Brent closes at $105.73, dark activity rises

2 min read
09:32UTC

Brent crude broke back above $100 on Friday and closed at a new post-extension high. Windward logged nine Hormuz transits against a pre-war baseline above 100.

ConflictDeveloping
Key takeaway

Brent retakes $100 as dark activity grows on collapsed transit volumes.

Brent Crude traded above $106 on Friday 24 April morning and closed at $105.73, a new post-extension high. The price sits 57% above the $67.41 pre-war baseline and marks the first trading day back above the $100 threshold since the ceasefire relief of 21 April priced out. Brent last cleared $100 at contract expiry on 18 April , when it settled at $97.91 after a three-day slide; the current level reverses that compression.

Windward, the maritime-intelligence provider, logged 9 Hormuz transits on 22 April (six inbound, three outbound) against a pre-war baseline above 100 per day 1. Gulf-wide vessel presence climbed to 868 vessels (+108), reversing the 20 April easing, as dark-activity events, defined by Windward as AIS switch-offs or spoofing, rose 13% to 132 events. Three named Windward-tracked vessels tied to the 22 April IRGC seizures appear in the 22 April transit data prior to the interdictions, confirming live tracking.
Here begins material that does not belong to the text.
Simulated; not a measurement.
{"material": "PdTe₂ on Ga₂AsP(001)", "family": "metallic compounds on III–V and II–VI semiconductors", "design": {"semiconductor": "Ga2AsP", "face": "(001)", "contact": "PdTe2"}, "name": "PdTe₂ on Ga₂AsP(001)", "semiconductor": "Ga2AsP", "semiconductor_face": "(001)", "contact": "PdTe2", "contact_structure": "relaxed from COD 2004955", "contact_space_group": "P-3m1", "spin": "none, so any magnetic order is left out", "terminating_element": null, "segregated_element": null, "method": "Periodic cells of alternating semiconductor and contact, each with two interfaces and its own orientation of the contact, which takes the strain. The learned potential PET-MAD chose each cell's endings and arrangement. Our DFT code then relaxed all but the semiconductor's middle in r²SCAN (PAW, 480 eV). A barrier joins r²SCAN's Fermi level to the bulk's HSE06 band edges through the electrostatic potential in that middle, with spin–orbit coupling in the valence edge. It and the interface energy are means of the cell's two interfaces. The interface energy is against the bulk semiconductor and the strained contact, whose strain energy is the learned potential's, at the chemical potentials given, which are in the middle of any range that is left free, and against the pure element for any added atoms. That with no reservoir has each cell at the potentials that favour it least, of those that the two crystals allow with the difference between the two mixed elements held as given. A relaxation has settled once its forces are under 0.12 eV/Å and the next step promises under 0.03 eV, or once they are under 0.35 eV/Å and two steps have gained under 0.03 eV.", "check_against_measurements": {"summary": "This method failed its comparison with measurements on such contacts. Against 47 published barriers of cleanly laid contacts on III–V crystals, nearly all pure metals and two on an antimony-covered face, it was 0.30 eV off (root mean square), and 0.19 eV too low on average. The difference between two contacts on one crystal was 0.22 eV off, which is worse than the 0.17 eV of predicting none, though the difference between two semiconductors under one metal did beat that. These compounds, the ordered alloys and interface energies are unchecked. So these values are this method's, and aren't known to be a real contact's.", "properties": {}}, "notes": ["arsenic's chemical potential is against its layers as r²SCAN relaxed them, which lie much further apart than in grey arsenic", "every interface is clean and at 0 K; the search lets the outer 3 to 4 Å of each crystal mix, which for a reactive metal can take up most or all of the contact, as that may be only 11 Å thick", "the search is short and can miss the lowest arrangement, and the barriers have no image lowering or band bending", "the k-mesh is shifted to leave out the zone's centre, so states at a band's very edge aren't sampled; a negative barrier means that the Fermi level lies in the band, and its size is rough", "VASP supplied the band edges' small steps from the k-mesh to the true extrema, and the spin–orbit shift", "the two mixed elements' chemical potentials differ as the energies of formation of GaAs and GaP do, or as nearly as the contact allows", "Ga₂AsP is an ordered crystal, which stands for the alloy with equal parts"], "caution": "Some of these results are doubtful; see the notes after them.", "electron_barrier_eV": 1.1, "hole_barrier_eV": 0.71, "hse06_band_gap_eV": 1.81, "interface_energy_J_per_m2": 0.45, "interface_energy_with_no_reservoir_J_per_m2": 0.77, "values_are": "means over the cells", "cells_without_a_result": 0, "barrier_standard_error_eV": 0.1, "barrier_standard_error_is": "from the difference between a cell's two interfaces", "chemical_potentials_against_the_elements_eV": {"Ga": -0.44, "As": -0.44, "P": -0.59, "Pd": -0.51, "Te": -0.25}, "cells": [{"contact_face": "(10-11)", "contact_strains_percent": [1.8, -1.5], "area_angstrom2": 77.2, "formula": "As20Ga45P20Pd12Te28", "electron_barrier_eV": 0.95, "hole_barrier_eV": 0.85, "interface_energy_J_per_m2": 0.33, "k_mesh": [4, 4, 1], "largest_force_eV_per_angstrom": 0.066, "relaxation_settled": true, "thickest_mixed_layer_angstrom": 0.0, "contact_atoms": 40, "contact_atoms_over_3.6_angstrom_from_the_semiconductors": 30, "structure_from_the_learned_potential": {"lattice_angstrom": [[-7.861, 3.931, 0.0], [-3.93, -7.861, 0.0], [-4.522, -1.117, 38.007]], "species": ["Te", "Te", "Te", "Pd", "Pd", "Pd", "Te", "Te", "Te", "Te", "Te", "Ga", "Ga", "Ga", "Ga", "Ga", "As", "As", "As", "As", "As", "Ga", "Ga", "Ga", "Ga", "Ga", "P", "P", "P", "P", "P", "Ga", "Ga", "Ga", "Ga", "Ga", "As", "As", "As", "As", "As", "Ga", "Ga", "Ga", "Ga", "Ga", "P", "P", "P", "P", "P", "Ga", "Ga", "Ga", "Ga", "Ga", "As", "As", "As", "As", "As", "Ga", "Ga", "Ga", "Ga", "Ga", "P", "P", "P", "P", "P", "Ga", "Ga", "Ga", "Ga", "Ga", "As", "As", "As", "As", "As", "Ga", "Ga", "Ga", "Ga", "Ga", "P", "P", "P", "P", "P", "Ga", "Ga", "Ga", "Ga", "Ga", "Te", "Te", "Te", "Te", "Te", "Pd", "Pd", "Pd", "Te", "Te", "Te", "Te", "Te", "Te", "Pd", "Pd", "Pd", "Te", "Te", "Te", "Te", "Te", "Te", "Pd", "Pd", "Pd", "Te", "Te", "Te"], "cartesian_positions_angstrom": [[-8.099, 1.62, -15.929], [-4.224, -3.674, -16.0], [-8.301, -4.583, -15.928], [-9.226, -2.4, -14.635], [-5.322, -1.748, -14.558], [-2.524, -2.012, -14.488], [-9.798, -0.236, -12.987], [-5.928, -3.906, -12.942], [-1.964, 0.167, -12.927], [-5.856, 0.246, -12.884], [-9.865, -4.167, -12.762], [-3.955, -3.976, -11.244], [-7.834, -0.025, -11.214], [-3.889, 0.016, -11.187], [-7.849, -3.91, -11.142], [-0.088, -0.001, -11.129], [-3.909, -1.988, -9.806], [-7.884, 1.934, -9.752], [-3.95, -5.886, -9.732], [-7.858, -1.95, -9.736], [-7.834, -5.894, -9.725], [-5.868, -1.965, -8.323], [-5.895, 1.962, -8.314], [-1.98, -1.98, -8.305], [-9.832, -1.961, -8.297], [-5.897, -5.89, -8.266], [-9.83, -3.934, -6.964], [-1.97, -3.934, -6.952], [-5.893, -3.917, -6.954], [-5.89, -0.003, -6.968], [-1.966, -0.014, -6.958], [-7.861, -3.931, -5.61], [-7.861, 0.0, -5.61], [-3.93, -3.931, -5.61], [-3.93, 0.0, -5.61], [0.0, 0.0, -5.61], [-7.861, -1.965, -4.171], [-7.861, 1.965, -4.171], [-3.93, -1.965, -4.171], [-3.93, 1.965, -4.171], [-3.93, -5.896, -4.171], [-9.826, -1.965, -2.731], [-1.965, -1.965, -2.731], [-5.896, -1.965, -2.731], [-5.896, 1.965, -2.731], [-5.896, -5.896, -2.731], [-9.826, -3.931, -1.39], [-1.965, -3.931, -1.39], [-5.896, -3.931, -1.39], [-5.896, 0.0, -1.39], [-1.965, 0.0, -1.39], [-7.861, -3.931, -0.048], [-7.861, 0.0, -0.048], [-3.93, -3.931, -0.048], [-3.93, 0.0, -0.048], [0.0, 0.0, -0.048], [-7.861, -1.965, 1.39], [-7.861, 1.965, 1.39], [-3.93, -1.965, 1.39], [-3.93, 1.965, 1.39], [-3.93, -5.896, 1.39], [-9.826, -1.965, 2.83], [-1.965, -1.965, 2.83], [-5.896, -1.965, 2.83], [-5.896, 1.965, 2.83], [-5.896, -5.896, 2.83], [-9.826, -3.931, 4.172], [-1.965, -3.931, 4.172], [-5.896, -3.931, 4.172], [-5.896, 0.0, 4.172], [-1.965, 0.0, 4.172], [-7.861, -3.931, 5.513], [-7.861, 0.0, 5.513], [-3.93, -3.931, 5.513], [-3.93, 0.0, 5.513], [0.0, 0.0, 5.513], [-7.872, -1.967, 6.952], [-7.857, 1.967, 6.962], [-3.934, -1.967, 6.954], [-3.932, 1.967, 6.945], [-3.921, -5.9, 6.952], [-5.893, -5.904, 8.365], [-5.908, -1.959, 8.375], [-1.97, -1.964, 8.387], [-5.882, 1.979, 8.39], [-9.826, -1.975, 8.4], [-5.907, 0.001, 9.716], [-1.962, 0.015, 9.724], [-1.995, -3.94, 9.747], [-5.898, -3.94, 9.727], [-9.769, -3.929, 9.781], [-7.872, 0.083, 11.043], [-7.84, 3.881, 11.045], [-3.94, -0.004, 11.04], [-3.976, -3.886, 11.085], [-7.783, -3.991, 11.147], [-7.741, -1.884, 12.806], [-8.024, 1.985, 12.75], [-3.938, -5.937, 12.792], [-3.825, -1.922, 12.811], [-4.083, 1.878, 12.833], [-5.774, -1.087, 14.516], [-9.77, -1.978, 14.549], [-5.905, -6.81, 14.432], [-6.472, 1.376, 15.792], [-2.594, -3.561, 15.878], [-6.606, -4.698, 15.976], [-3.79, -7.07, 16.137], [-7.737, -1.869, 16.305], [-3.639, -0.399, 16.028], [-8.329, 0.495, 17.546], [-4.42, 1.801, 17.514], [-4.422, -4.705, 17.514], [-9.132, -3.704, 18.711], [-5.21, -2.327, 18.73], [-1.229, -1.024, 18.646], [-2.298, -4.509, 19.209], [-6.158,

Dark activity rose 13% on 22 April even as transit count collapsed 91% against the pre-war baseline. Fewer vessels would normally suppress deceptive-shipping signals because fewer hulls are available to hide; instead Windward logged the opposite pattern on the same day IRGC seizures and mine-laying threats escalated. Charterers are still attempting the route but now layering identity obfuscation on every passage, which raises the probability of a misidentified vessel drawing CENTCOM engagement under the verbal shoot-kill order.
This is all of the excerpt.